## WHAT TO PRODUCE
Each line of the records below that holds "unstrained" should be copied out.

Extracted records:
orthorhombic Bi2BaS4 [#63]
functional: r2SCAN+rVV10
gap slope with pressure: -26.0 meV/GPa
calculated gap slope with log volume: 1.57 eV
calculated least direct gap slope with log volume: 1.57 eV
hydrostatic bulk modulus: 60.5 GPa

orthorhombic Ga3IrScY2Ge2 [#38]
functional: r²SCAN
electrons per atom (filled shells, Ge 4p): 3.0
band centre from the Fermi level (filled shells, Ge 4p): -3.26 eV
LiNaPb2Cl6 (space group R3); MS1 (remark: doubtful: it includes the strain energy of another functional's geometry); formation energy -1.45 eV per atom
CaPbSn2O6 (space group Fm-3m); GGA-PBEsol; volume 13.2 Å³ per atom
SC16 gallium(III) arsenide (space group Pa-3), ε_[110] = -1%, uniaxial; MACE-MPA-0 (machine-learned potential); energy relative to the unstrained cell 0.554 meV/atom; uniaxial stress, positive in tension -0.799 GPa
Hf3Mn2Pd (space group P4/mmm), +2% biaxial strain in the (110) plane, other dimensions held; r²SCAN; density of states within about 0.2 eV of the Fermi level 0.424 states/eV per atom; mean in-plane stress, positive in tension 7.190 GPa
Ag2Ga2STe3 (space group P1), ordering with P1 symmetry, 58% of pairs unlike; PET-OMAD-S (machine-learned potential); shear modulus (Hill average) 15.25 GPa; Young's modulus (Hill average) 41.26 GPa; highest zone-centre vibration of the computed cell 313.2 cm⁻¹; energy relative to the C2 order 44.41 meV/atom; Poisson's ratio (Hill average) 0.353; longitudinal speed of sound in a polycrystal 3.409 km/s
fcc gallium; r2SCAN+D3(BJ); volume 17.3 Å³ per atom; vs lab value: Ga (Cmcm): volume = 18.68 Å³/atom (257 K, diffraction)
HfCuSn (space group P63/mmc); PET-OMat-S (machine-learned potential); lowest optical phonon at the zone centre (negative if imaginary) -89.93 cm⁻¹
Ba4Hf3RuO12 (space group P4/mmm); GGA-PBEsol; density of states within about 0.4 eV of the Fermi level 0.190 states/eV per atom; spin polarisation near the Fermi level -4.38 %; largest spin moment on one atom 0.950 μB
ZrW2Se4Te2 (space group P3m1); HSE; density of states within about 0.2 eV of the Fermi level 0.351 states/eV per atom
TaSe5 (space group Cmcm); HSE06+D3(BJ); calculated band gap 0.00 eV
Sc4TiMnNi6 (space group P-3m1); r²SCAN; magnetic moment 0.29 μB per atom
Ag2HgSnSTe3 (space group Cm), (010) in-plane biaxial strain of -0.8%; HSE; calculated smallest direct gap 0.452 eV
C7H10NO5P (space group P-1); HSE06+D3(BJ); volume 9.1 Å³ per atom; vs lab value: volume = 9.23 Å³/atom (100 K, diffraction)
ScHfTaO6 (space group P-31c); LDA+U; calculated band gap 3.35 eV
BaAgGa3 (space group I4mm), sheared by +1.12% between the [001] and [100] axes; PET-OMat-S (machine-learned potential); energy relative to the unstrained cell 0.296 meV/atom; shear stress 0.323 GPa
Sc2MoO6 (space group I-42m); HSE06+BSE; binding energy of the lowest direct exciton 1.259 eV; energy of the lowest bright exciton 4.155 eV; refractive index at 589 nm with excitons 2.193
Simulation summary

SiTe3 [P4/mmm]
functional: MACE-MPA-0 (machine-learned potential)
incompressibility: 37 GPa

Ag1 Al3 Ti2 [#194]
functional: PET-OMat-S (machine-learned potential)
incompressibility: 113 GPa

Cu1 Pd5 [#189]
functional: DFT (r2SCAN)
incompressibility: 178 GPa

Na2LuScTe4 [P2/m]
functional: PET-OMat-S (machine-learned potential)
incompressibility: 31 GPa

## OUTPUT FOR THIS TASK
SC16 gallium(III) arsenide (space group Pa-3), ε_[110] = -1%, uniaxial; MACE-MPA-0 (machine-learned potential); energy relative to the unstrained cell 0.554 meV/atom; uniaxial stress, positive in tension -0.799 GPa
BaAgGa3 (space group I4mm), sheared by +1.12% between the [001] and [100] axes; PET-OMat-S (machine-learned potential); energy relative to the unstrained cell 0.296 meV/atom; shear stress 0.323 GPa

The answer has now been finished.